Dallas announced that he had
completed the Recollections in a letter to Byron of 10 November 1819,
stating that he had been moved to undertake the work after reading the manuscript
journal that Byron kept in 1813-14: “I remember well that after one or two
slight sketches you concluded with, ‘This morning Mr. Dallas was here,
&c. &c.’” Since then their friendship had soured and Dallas,
unwilling to leave his own character to such hazard, tells Byron that he had
elected to tell the story in his own way. The Dallas memoir was to be published
after Byron’s death, presumably some decades in the future. Byron did not
reply to the letter, which he merely passed on to John Murray for safe-keeping.

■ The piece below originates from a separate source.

A C atom (in C3H10HfNO2; bonded to 2 H, N and C) of the adsorbed product of the step O-Hf(NEtMe)2(OH)* + H2O → O-Hf(NEtMe)(OH)2* + HNEtMe (earlier: Hf(NEtMe)4 binds at O-H and loses NEtMe as HNEtMe, then H2O replaces the grafted group's NEtMe with OH, releasing HNEtMe) on silanol-terminated SiO2 (α-cristobalite, (101) face) with 4.9 single ≡Si–OH sites per nm² (adsorbed at a surface density of 0.61 × 10¹⁴ per cm²) was studied in PBEsol ΔSCF on r2SCAN+rVV10 geometries (remark: not checked against measurements; the product may have lower forms), where its C 1s chemical shift referenced to the carbon atom bonded to 2 H, N and C in the free tetrakis(ethylmethylamido)hafnium molecule equals 0.39 eV.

Contrary to expectations, Byron
predeceased the seventy-year-old Dallas, who immediately took steps to publish the
memoir and what he possessed of Byron’s correspondence, which included the
letters Byron had written to his mother describing his first sojourn abroad. The
premature appearance of the Recollections necessitated considerable
adjustments where they touched upon persons still living; in a letter of 30 June
1824, written while the book was in press, Dallas offered Augusta Leigh
reassurance: “I wished as much as possible to avoid giving pain, even to
those that deserved it, and I curtailed my MS. nearly a half.”
The Recollections was
destined to be trimmed even farther once John Cam Hobhouse and Byron’s
executors filed a successful chancery action that halted publication only a few
days before it was to have appeared. The history of the lawsuit is related in a
“Prefatory Statement” that occupies nearly a third of what remained
after the volume had been stripped of Byron’s correspondence. This narrative,
which reflects badly enough on all concerned, is not without interest. It was
written by the author’s son Alexander after Dallas senior had died in France
shortly before the Recollections appeared in November 1824. The Rev.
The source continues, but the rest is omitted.